Point is, if Alice and Charlie both behave exactly the same, both notice Bob does something bad, like calling in bid bots on a post tagged for one of the top curation initiatives (something I've used flags for myself a couple of times, and have been retaliated against a couple of times as well), and Alice was the only one acting on it by attenuating the bot votes with a down vote, then behaving like Charlie is incentified above Behaving like Alice by the retaliation by Bob.
For the flagging to truly work without negative incentives, I think we would need some kind of flagging SP that can be delegated separately from regular SP to semi-automated services. Without something that can shield those who for example want to use their free downvotes for attenuating false curation bot upvotes against direct retaliation. As the EIP comes with nothing that shields us from retribution down votes, I'm afraid the incentive to act is still negative.
In this case A, B, and C did not behave exactly the same.
If you think that literally everyone will downvote and/or get downvoted and/or retaliate and/or get retaliated against all in lockstep or that literally no one will and we will all drown in a sea of sameness, we will have to wait and see but I'm very much doubting it.
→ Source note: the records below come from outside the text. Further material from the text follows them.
RbAuSeS2 (space group C2/c, No. 15) | r2SCAN | lattice parameter a: 6.484 Å | b-axis lattice constant: 12.68 Å | unit-cell parameter c: 7.362 Å | density ρ: 4.835 g cm⁻³ | average nearest-neighbor distance ⟨dNN⟩: 2.473 Å | lattice parameter β (conventional cell): 105.1 °
V5S8 (space group C2/m, No. 12), P on the vanadium site (P_V) (site 1 of 3), 5% P doping | r2SCAN | lattice parameter a: 11.37 Å | b-axis lattice constant: 6.870 Å | unit-cell parameter c: 8.054 Å | doped-site bond distance d_avg, averaged over the 6 nearest neighbours: 2.475 Å | relative change in mean atomic volume: 4.162 %
In5GaSb6 (space group Pmm2), Cd substituting for In (site 1 of 3), 1 in 20 | r2SCAN | lattice parameter a: 4.565 Å | b-axis lattice constant: 13.78 Å | unit-cell parameter c: 6.483 Å | doped-site bond distance d_avg, averaged over the 4 nearest neighbours: 2.802 Å | relative change in mean atomic volume: -0.464 %
La2TaNbO8 (space group C2, No. 5) | HSE06 | lattice parameter a: 7.268 Å | b-axis lattice constant: 11.49 Å | unit-cell parameter c: 5.164 Å
B2 PdIn, Mn on the Pd site (MnPd), 1 in every 16 substituted | r2SCAN | lattice parameter a: 3.273 Å | doped-site bond distance d_avg, averaged over the 8 nearest neighbours: 2.876 Å | relative change in mean atomic volume: 0.485 %
m-LaNbO4, Ga on the Nb site (GaNb), 1 in every 4 substituted | r2SCAN | lattice parameter a: 7.801 Å | b-axis lattice constant: 11.57 Å | unit-cell parameter c: 5.503 Å | doped-site bond distance d_avg, averaged over the 4 nearest neighbours: 1.865 Å | relative change in mean atomic volume: 0.042 %
Ba2Nb5O9 (space group P4/mmm, No. 123), In on the Nb site (InNb) (5-fold site), 1 in every 10 substituted | r2SCAN | lattice parameter a: 4.205 Å | unit-cell parameter c: 12.21 Å | doped-site bond distance d_avg, averaged over the 5 nearest neighbours: 2.183 Å | relative change in mean atomic volume: 0.953 %
Pd13Sn2 (space group P-1) | r2SCAN | lattice parameter a: 4.819 Å | b-axis lattice constant: 6.268 Å | unit-cell parameter c: 8.370 Å | density ρ: 11.61 g cm⁻³ | average nearest-neighbor distance ⟨dNN⟩: 2.777 Å | minimum interatomic distance: 2.773 Å
ZrTi2H4 (space group Fd-3m, No. 227), W on the Ti site (WTi), 1 in every 16 substituted | r2SCAN | lattice parameter a: 8.119 Å | doped-site bond distance d_avg, averaged over the 6 nearest neighbours: 1.858 Å | relative change in mean atomic volume: -0.249 %
LaNiGe3 (space group I4mm, No. 107), Al on the Ge site (AlGe) (5-fold site), 1 in every 15 substituted | r2SCAN | lattice parameter a: 4.400 Å | unit-cell parameter c: 9.708 Å | avg. dopant–NN distance: 2.382 Å | relative change in mean atomic volume: 0.005 %
Cd3SSe2 (space group P31m), Te substituting for Se (site 2 of 2), 1 in 12 | r2SCAN | lattice parameter a: 7.445 Å | unit-cell parameter c: 7.009 Å | doped-site bond distance d_avg, averaged over the 4 nearest neighbours: 2.809 Å | relative change in mean atomic volume: 1.115 %
TaCo7 (space group Fm-3m, No. 225), Hf on the Ta site (HfTa), 1 in every 4 substituted | r2SCAN | lattice parameter a: 7.195 Å | doped-site bond distance d_avg, averaged over the 12 nearest neighbours: 2.573 Å | relative change in mean atomic volume: 1.128 %
NbCuSe2 (space group P63mc) | r2SCAN | lattice parameter a: 3.553 Å | unit-cell parameter c: 13.79 Å
Rh2Al3 (space group P-3m1, No. 164) | r2SCAN | lattice parameter a: 4.157 Å | unit-cell parameter c: 5.100 Å | density ρ: 6.239 g cm⁻³ | average nearest-neighbor distance ⟨dNN⟩: 2.499 Å | avg. distance from Rh to its 11 NNs: 2.651 Å
Ga2Al3N4P (space group R3m) | r2SCAN | lattice parameter a: 3.252 Å | unit-cell parameter c: 40.67 Å
InGa3AsSb3 (space group Pm, No. 6), Ge on the Sb site (GeSb) (site 2 of 3), 1 in every 12 substituted | r2SCAN | lattice parameter a: 7.107 Å | b-axis lattice constant: 4.256 Å | unit-cell parameter c: 7.493 Å | doped-site bond distance d_avg, averaged over the 4 nearest neighbours: 2.506 Å | relative change in mean atomic volume: -1.625 %
NbNi7 (space group P-6m2, No. 187) | r2SCAN | lattice parameter a: 5.049 Å | unit-cell parameter c: 4.076 Å
SnGeSe3 (space group P-31m) | r2SCAN+rVV10 | lattice parameter a: 6.667 Å | unit-cell parameter c: 6.764 Å
Sc2CrH6 (space group Fm-3m, No. 225), Mo on the Cr site (MoCr), 1 in every 4 substituted | r2SCAN | lattice parameter a: 6.599 Å | doped-site bond distance d_avg, averaged over the 6 nearest neighbours: 1.797 Å | relative change in mean atomic volume: 2.747 %
Hg2Zn2STe3 (space group Cm), Al substituting for Zn (next to 4 Te), 1 in 8 | r2SCAN | lattice parameter a: 16.20 Å | b-axis lattice constant: 4.396 Å | unit-cell parameter c: 7.569 Å | doped-site bond distance d_avg, averaged over the 4 nearest neighbours: 2.654 Å | relative change in mean atomic volume: 1.394 %
HfGa2-type TiAl2 | r2SCAN | lattice parameter a: 3.950 Å | unit-cell parameter c: 24.16 Å [experiment: a = 3.967, c = 24.297 Å]
YPd4Zn8 (space group C2/m), Al substituting for Zn (12-fold site), 1 in 16 | r2SCAN | lattice parameter a: 10.21 Å | b-axis lattice constant: 8.699 Å | unit-cell parameter c: 5.402 Å | doped-site bond distance d_avg, averaged over the 12 nearest neighbours: 2.806 Å | relative change in mean atomic volume: 0.092 %
Y7RuI12 (space group R-3, No. 148) | r2SCAN | lattice parameter a: 15.60 Å | unit-cell parameter c: 10.91 Å
Ba2SiS4 (space group P21/m), Al substituting for Si, 1 in 4 | r2SCAN | lattice parameter a: 6.761 Å | b-axis lattice constant: 6.600 Å | unit-cell parameter c: 9.019 Å | doped-site bond distance d_avg, averaged over the 4 nearest neighbours: 2.244 Å | relative change in mean atomic volume: -0.371 %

Somewhat. Certainly there is still minimal if any positive incentive to downvote, and indeed many still may just not bother, or not want to enter the fray. That is a clear potential point of failure. However, all those issues already exist. Compared with now, the overall cost of downvoting is surely reduced dramatically for nearly everyone. How much difference that will make remains to be seen.
That is harmful nonsense. Old data will show what the new insentives are. You can than middel second iteration data accordingly, rinse and repeat, but you need to run the new rules against the old data just once. If you don't, the whole new incentives narratives will be nothing but speculative fiction.
And that's exactly what it is. You can run the new rules on old data, and that's exactly how you get the immediate distribution at hard fork time. But after that, you can't predict anything. I don't see how you can claim that this has any predictive power. After all, you aren't going to be able to estimate how many downvotes are going to be issued, for starters.